According to a survey by the National Confederation of Industry (CNI), decreased participation in regional trade in the last decade has caused Brazil to lose US$ 56.2 billion in exports to other South American countries over 10 years. Brazil’s share of neighboring countries’ imports (Brazil’s exports to neighboring countries) fell from 14.5% in 2010 to 10.7% in 2019. Likewise, South American countries also lowered their exports to Brazil from 10.5% in 2010 to 7.5% in 2019.

According to the CNI, the shrinking of bilateral trade mainly harms the industrial sector. This is because South America is the leading destination for sales of Brazilian manufactured goods, importing 38% of Brazil’s industrial exports. From another perspective, manufactured products count for 82% of Brazil’s total exports to South American countries.

The main reason for the retraction in Brazilian exports to South America was the drop in trade with Argentina following its successive economic and exchange rate crises in recent years. Of the total loss of US$ 56.2 billion, US$ 39.2 billion (69.8%) was lost in trade to Argentina. Brazil also stopped exporting US$ 5.9 billion of products (10.5%) to Peru, US$ 5.3 billion of products  (9.4%) to Colombia, and US$ 2.4 billion of products to Chile (4, 3%).

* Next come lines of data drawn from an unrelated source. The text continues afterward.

Simulation summary

At the TM level, Cu<sub>2</sub>NiSnO<sub>4</sub> [P2/m] (remark: doubtful: it includes the strain energy of another functional's geometry) shows an energy of formation of -1.01 eV per atom.

According to r²SCAN, ordered Mg<sub>0.25</sub>Hg<sub>0.5</sub>Zn<sub>0.25</sub>S [P3m1] has a lattice constant a of 4.041 Å, a lattice constant c of 13.30 Å, a density of 5.465 g/cm³ and a mean distance to the nearest neighbour of 2.452 Å.

At the TM level, FePb<sub>2</sub> [I4/mcm] shows a volume of 21.4 Å³ per atom.

At the r2SCAN+D3(BJ) level, ordered Sn<sub>0.75</sub>Ge<sub>0.25</sub>S<sub>0.5</sub>Se<sub>1.5</sub> [P3m1] (+0.8% biaxial strain in the (0001) plane) shows a strain normal to the (0001) plane of -0.677 %.

According to GGA-PBEsol, Cs<sub>3</sub>H<sub>2</sub>F [Immm] (-0.75% biaxial strain in the (001) plane) has a lowest optical phonon at the zone centre (negative if imaginary) of 38.02 cm⁻¹, a mean electronic relative permittivity of 3.007 and a long-wavelength refractive index (mean over directions) of 1.734.

According to PET-OMAD-S (machine-learned potential), ordered Sc<sub>0.5</sub>Al<sub>0.5</sub>N [R3m] has a bulk modulus of 163 GPa.

According to r²SCAN, HfZr2Co6Sn3 [Immm] has a density of 9.720 g/cm³, a mean distance to the nearest neighbour of 2.697 Å, a lattice constant a of 4.417 Å, a lattice constant b of 6.250 Å, a lattice constant c of 13.25 Å and a mean distance from the Hf site to its 8 nearest neighbours of 2.693 Å.

At the TASK level, Ca<sub>3</sub>SnF<sub>2</sub> [Cmcm] (+1.6% biaxial strain in the (001) plane, other dimensions held) shows a calculated band gap of 1.85 eV.

According to r2SCAN+D3(BJ), AgGaSnO<sub>4</sub> [I-4] has a calculated band gap of 0.90 eV.

At the GGA-PBEsol level, YScCuAg [P4mm] (on the lattice of YScAuAg) shows a density of states within about 0.2 eV of the Fermi level of 0.727 states/eV per atom, a mean Fermi velocity of 3.998 10⁵ m/s, a Drude plasma energy (mean over directions) of 4.059 eV, a Drude plasma energy (in the basal plane) of 4.420 eV, a Drude plasma energy (along c) of 3.217 eV and a resistivity times mean free path, ρλ (mean over directions) of 13.87 10⁻¹⁶ Ω m².

According to r²SCAN, HgZnSe2 [P63mc] (remark: doubtful) has a lattice thermal conductivity along the c axis at 300 K of 1.004 W/(m K).

At the CAM-B3LYP level, InAl<sub>2</sub>P<sub>2</sub>As [Imm2] shows a calculated smallest direct gap of 4.712 eV.

According to r²SCAN, YScIn2N4 [P-42m] (remark: without LO-TO splitting) has a top optical phonon of 614 cm⁻¹.

According to HSE06, CsCdBiCl<sub>6</sub> [P312] has a lowest optical phonon at the zone centre (negative if imaginary) of 33.72 cm⁻¹.

At the M06-SX level, ZrV2S3Se3 [P3m1] shows a largest spin moment on one atom of 1.422 μB.

At the LDA (VWN) level, Co<sub>3</sub>Si [Pm-3m] (+0.75% biaxial strain in the (111) plane) shows a net moment of 0.38 μB per atom.

According to r²SCAN, MoNiSi [Imma] (on the lattice of MoNiGa) has an electron-phonon coupling constant λ of 0.631 and an electrons' mean free path at 300 K of 2.876 nm.

According to GGA-PBEsol, Hf<sub>3</sub>Nb<sub>5</sub>Ru<sub>4</sub> [I4/mmm] has a volume of 16.9 Å³ per atom.

At the r²SCAN level, Sc<sub>3</sub>RuGaAl<sub>2</sub>Ge<sub>2</sub> [Amm2] shows a calculated band gap of 0.00 eV.

At the MACE-MPA-0 (machine-learned potential) level, LiFePb<sub>2</sub>O<sub>6</sub> [R3] shows an elastic constant C44 of 41.97 GPa, a Poisson's ratio (Hill average) of 0.264, a longitudinal speed of sound in a polycrystal of 4.430 km/s, a transverse speed of sound in a polycrystal of 2.507 km/s and an elastic Debye temperature of 355.8 K.

According to PBE0, MgAu<sub>2</sub>F<sub>8</sub> [C2/m] (-4.5% biaxial strain in the (001) plane, other dimensions held) has a calculated band gap of 4.54 eV.

At the GGA-PBEsol level, RhCu2In [P4/mmm] shows a resistivity at 300 K of 9.0 μΩ cm.

According to r2SCAN+rVV10, MgMnCo2 [P4/mmm] has a density of states within about 0.2 eV of the Fermi level of 0.824 states/eV per atom, a mean Fermi velocity of 2.421 10⁵ m/s, a spin polarisation near the Fermi level of -12.21 % and a largest spin moment on one atom of 2.552 μB.

According to GGA-PBEsol, MgLu<sub>2</sub>TiO<sub>6</sub> [R-3] has a bulk modulus of 124 GPa.

At the rVV10 level, ordered SnS<sub>1.5</sub>Se<sub>0.5</sub> [P-1] (+0.8% biaxial strain in the (100) plane) shows a volume of 25.2 Å³ per atom.

According to GGA-PBEsol, TlSnGaF6 [P3] has a shear modulus (Hill average) of 9.59 GPa, a Young's modulus (Hill average) of 24.20 GPa, an elastic constant C11 of 46.06 GPa, an elastic constant C12 of 28.11 GPa and an elastic constant C13 of 6.84 GPa.

At the GGA-PBEsol level, SrMgCu2Ga2 [P-3m1] shows an energy of formation of -0.30 eV per atom.

At the LDA level, Nb2GaAl3 [R-3m] (at 9 GPa) shows a density of states within about 0.2 eV of the Fermi level of 0.522 states/eV per atom.

At the RPA@r2SCAN level, LiGaC [F-43m] shows an energy of formation of 0.01 eV per atom.

According to HSE06, half-Heusler ZrRuTe (+1.6% uniaxial strain along [111]) has a calculated band gap of 1.81 eV.

According to PET-MAD-S 1.6+D3(BJ) (machine-learned potential), Ba6TiO8 [Fm-3m] has a bulk modulus of 86 GPa.

According to GGA-PBEsol, ordered In<sub>0.75</sub>Ga<sub>0.25</sub>Te<sub>0.25</sub>Se<sub>0.5</sub>S<sub>0.25</sub> [Pm] (remark: doubtful: it relaxed to a cell whose proportions differ from the given one's by over 8%) has a mean electronic relative permittivity of 15.26 and a long-wavelength refractive index (mean over directions) of 3.907.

Brazil’s trade with South America has shrunk while other countries have filled in the void; from 2010 to 2019, South American imports rose 12.9%, mainly arriving from China, the United States, and the European Union.


To arrive at the US $ 56.2 billion trade loss calculation, CNI estimated the value that Brazil would have exported if it had maintained the 14.5% share of imports from South American countries recorded in 2010. China had the highest percentage; the Asian country’s share of imports from South American countries increased from 15% to 20.8% in the analyzed period. The United States also increased its participation in South American imports. This percentage went from 17.5% to 19.5% in the analyzed period. The European Union grew more slowly, from 12.3% to 13.6%.

Comparing by sectors, the sector ‘machines and apparatus and electrical or mechanical materials’ accounted for 37% of the value that Brazil stopped exporting to South America, with a reduction of US $ 12.5 billion or US$ 8.1 billion over the decade. Other industrial sectors recorded substantial losses, such as automobiles (US$ -4.8 billion), aircraft (US$ -3.2 billion),  and organic chemicals (US$ -2.5 billion).